I’m not a numeric analyst, but won’t the condition number of (X’ * X) \ (X’ * Y) be the square of that of X \ Y?

It is but it’s usually not a problem in statistical applications. If X is almost rank deficient then you’ll have a lot of uncertainty about the parameter estimates. The amplified noise from the squared condition number will be nothing compared to the statistical uncertainty. In some applications, you expect a perfect fit and in that case it can matter if you use QR or the Cholesky.


#22

Econometrics 101 is a must-have!


#23

Thanks for tip.

Question: in some algorithms (“chemometrics”, etc.), it is common to use PCR (or PLS). PCR essentially chooses the number of latent variables based on the condition number. SVD is convenient because one can play around with \sigma_{i-1}/\sigma_i and find a suitable cut. With a “rank revealing” QR factorization where the diagonal elements of R are sorted in descending order, a similar idea could be used.
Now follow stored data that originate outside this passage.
Crystal record: MnHfH6 (R-3m)

MnHfH6 was derived from MnHfF6 (R-3; itself a constructed crystal) by replacing F by H.

Structure relaxed by r2SCAN in our DFT code. Relaxed separately: the hybrid HSE06 (our DFT code) and PBEsol (our DFT code).

Computing times, on virtual CPUs of a shared Intel Xeon server
Method | k-points | One run
r2SCAN (our DFT code) | 8×8×8 | 58 s on 1 CPU
PBEsol (our DFT code) | 8×8×8 | 42 s on 1 CPU
r2SCAN+rVV10 (our DFT code) | 8×8×8 | 42 s on 1 CPU
HSE06 (our DFT code) | 8×8×8 | 84 s on 4 CPUs
HISS (our DFT code) | 8×8×8 | 1.8 min on 4 CPUs
RPA@PBEsol (VASP) | n/a | not given
PBEsol+DMFT (w2dynamics) | 10×10×10 | not given
One run is the wall time to compute the 8-atom cell from scratch, at fixed geometry with those k-points, plus any analysis of its bands, orbitals and charges, which differs between methods. The RPA's time for a cell covers about twenty starts of its program, on the primitive cell and several k-meshes, which count as one run. DMFT's k-points and times are for primitive cells, which can have fewer atoms, and one run covers its bands and all the iterations of its loop.

An atom moved by 1.1 Å as the cell relaxed, so its bonds may not be those that it was built with. A machine-learned potential finds that this structure, once disturbed, distorts and gains at least 78 meV per atom. r2SCAN tends to overstate a metal's moments. The formation energy's elemental references include antiferromagnetic fcc Mn. HSE06 tends to make a metal's bands too wide and its moments too large, so a GGA is often nearer to measurement. Bulk MnHfH6 was computed with parallel spins. At its relaxed geometry under PBEsol, the lower of two antiparallel starts ends about 40 meV per magnetic atom higher, and no other order was tried.

Trigonal, R-3m (No. 166, hexagonal axes), with a = 4.021 Å, c = 11.231 Å
H 18h (0.3623, 0.1811, 0.0846)
Mn 3a (0, 0, 0)
Hf 3b (0, 0, 1/2)

Property | Method and value
Formation energy (eV/atom) | r2SCAN gives −0.017, HSE06 gives 0.089, PBEsol gives −0.102
Spin moment per atom (μB) | r2SCAN gives 0.12, HSE06 gives 0.12, PBEsol gives 0.12
Volume per atom (Å³) | r2SCAN gives 6.55, HSE06 gives 6.47, PBEsol gives 6.34
Bulk modulus (GPa) | PBEsol gives 128

It has no band gap in r2SCAN, and the states at the Fermi level are mainly Mn d. It has none in HSE06 or HISS either. Dynamical mean-field theory (PBEsol+DMFT in w2dynamics; U = 6.8 eV and J = 0.76 eV on Mn d) describes the paramagnet at 600 K. Such results depend on U and J. The paramagnet is a metal whose quasiparticles are damped, so its mass enhancement is rough. It has a mass enhancement of 2.5 and unscreened d moments of up to 1.1 μB.

At 0 K, r2SCAN finds no imaginary vibration at the zone centre, though PBEsol finds it unstable, with imaginary vibration at the zone centre (down to 146i cm⁻¹). The RPA's numerical error is about 5 meV per atom in a crystal with a clear gap and 15 in one without (40 in a magnetic metal), or at times three times that, so it doesn't resolve smaller differences. Its formation energies count from magnetic elements whose own energies can be 0.1 to 0.2 eV per atom off. In RPA@PBEsol (VASP), at the r2SCAN geometry and so with some strain energy, this crystal's formation energy from the elements is 0.075 eV/atom.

Crystal record: Ta2NbN5 (Cmc21)

Ta2NbN5 was modelled from Ta3N5 (Cmcm) by replacing 33.3% of the Ta by Nb in an ordered pattern.

How was it computed?
The geometry is from PBEsol (Quantum ESPRESSO, 50 Ry cutoff) under symmetry constraints. Single-point runs followed with the hybrid PBE0@PBE (GPAW) and r2SCAN (VASP). Values from the machine-learned potential MACE-MPA-0 follow a separate relaxation.

Computing times, on virtual CPUs of a shared server
Method | k-points | One run
PBEsol (Quantum ESPRESSO) | 7×7×3 | 4.4 min on 8 CPUs
r2SCAN (VASP) | 7×7×3 | not given
PBE0@PBE (GPAW) | 4×4×1 | not given
MACE-MPA-0 | n/a | under 1 s on 1 CPU
One run is the wall time to compute the 16-atom cell from scratch, at fixed geometry with those k-points, plus any analysis of its bands, orbitals and charges, which differs between methods.

The PBE0@PBE k-mesh misses a band edge, which was reached by a step of 0.15 eV along the PBEsol bands.

Where are the atoms?
The crystal is orthorhombic, Cmc21 (No. 36), with a = 3.876 Å, b = 10.219 Å, c = 10.237 Å. Its sites are N 4a (0, 0.0464, 0.1201), 4a (0, 0.3100, 0.4257), 4a (0, 0.3077, 0.0734), 4a (0, 0.2365, 0.7512), 4a (0, 0.0472, 0.3799); Ta 4a (0, 0.2002, 0.2503), 4a (0, 0.1341, 0.9406); Nb 4a (0, 0.1319, 0.5588). Ta has 6 N at 1.95 to 2.24 Å; Nb has 6 N at 1.93 to 2.27 Å.

What does the calculation predict?
Band gap (eV): PBEsol gives 0.93, PBE0@PBE gives 2.84, r2SCAN gives 1.31
Formation energy (eV/atom): PBEsol gives −1.126, MACE-MPA-0 gives −1.014
Volume per atom (Å³): PBEsol gives 12.67, MACE-MPA-0 gives 12.99
Bulk modulus (GPa): MACE-MPA-0 gives 212

In PBEsol the gap is indirect; the valence edge is mainly N p; the conduction edge is mainly Nb d and Ta d.

What is known of its stability?
At 0 K, MACE-MPA-0 finds no imaginary vibration in a supercell of 64 atoms.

Crystal record: AuCuIn2Se4 (I-4)

This crystal was derived from AuCuIn2Te4 (I-4) by replacing Te by Se.

Method
We optimised the atoms and lattice with plane-wave r2SCAN in our DFT code, keeping the symmetry. For comparison we relaxed it with the hybrid HISS+SOC (our DFT code), PBEsol (our DFT code) and the machine-learned potential PET-OMAD-S.

Computing times, on virtual CPUs of a shared AMD EPYC server
Method | k-points | One run
r2SCAN (our DFT code) | 6×6×6 | 85 s on 1 CPU
PBEsol (our DFT code) | 6×6×6 | 61 s on 1 CPU
r2SCAN+D3(BJ) (our DFT code) | 6×6×6 | 52 s on 1 CPU
HISS+SOC (our DFT code) | 3×3×3 | 6.2 min on 8 CPUs
HSE06 (VASP) | 3×3×3 | not given
PET-OMAD-S | n/a | under 1 s on 1 CPU
One run is the wall time to compute the 8-atom cell from scratch, at fixed geometry with those k-points, plus any analysis of its bands, orbitals and charges, which differs between methods. Semilocal runs correct the energies, forces and stresses of HISS+SOC (our DFT code) and HSE06 (VASP) for a coarse k-mesh, and a single run's time leaves them out.

HISS is a doubly range-separated hybrid on PBE, with exact exchange only at middle range.

Structure
data_AuCuIn2Se4
_symmetry_space_group_name_H-M 'I-4'
_symmetry_Int_Tables_number 82
_cell_length_a 5.919
_cell_length_b 5.919
_cell_length_c 11.898
_cell_angle_alpha 90
_cell_angle_beta 90
_cell_angle_gamma 90
loop_
_atom_site_label
_atom_site_fract_x
_atom_site_fract_y
_atom_site_fract_z
Cu1 0 0 0
In1 0 0 0.5
In2 0 0.5 0.25
Se1 0.2656 0.2645 0.3814
Au1 0.5 0 0.25

In has 4 Se at 2.62 to 2.63 Å; Cu has 4 Se at 2.42 Å; Au has 4 Se at 2.61 Å.

Properties
Property | Method and value
Band gap (eV) | r2SCAN gives 0.00, HISS+SOC gives 0.79, PBEsol gives 0.00
Formation energy (eV/atom) | r2SCAN gives −0.467, PBEsol gives −0.329, PET-OMAD-S gives −0.320
Volume per atom (Å³) | r2SCAN gives 26.05, HISS+SOC gives 25.69, PBEsol gives 25.52, PET-OMAD-S gives 25.58
Bulk modulus (GPa) | PBEsol gives 62
Harmonic-mean electron mass (m_e) | HISS+SOC gives 0.077
Harmonic-mean hole mass (m_e) | HISS+SOC gives 0.18
Shear modulus (GPa) | PBEsol gives 16
Debye temperature from elasticity (K) | PBEsol gives 181

It has no band gap in r2SCAN.

Stability
At 0 K, r2SCAN finds a vibration that is very soft or unstable, though PBEsol finds no imaginary vibration at the zone centre.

But the standard QR factorization doesn’t contain a sorting of the diagonal elements of R, right?


#24

That is, of course, a valid point :slight_smile: .


#25

This article shows you the equations but doesn’t discuss about the proper numerical methods (such as SVD, QR, Cholesky or sparse matrix methods…) to solve them.


#26

That is correct. You can use QR factorization for this,

invperm(F.jpvt)

Gives you the sorted column ranking.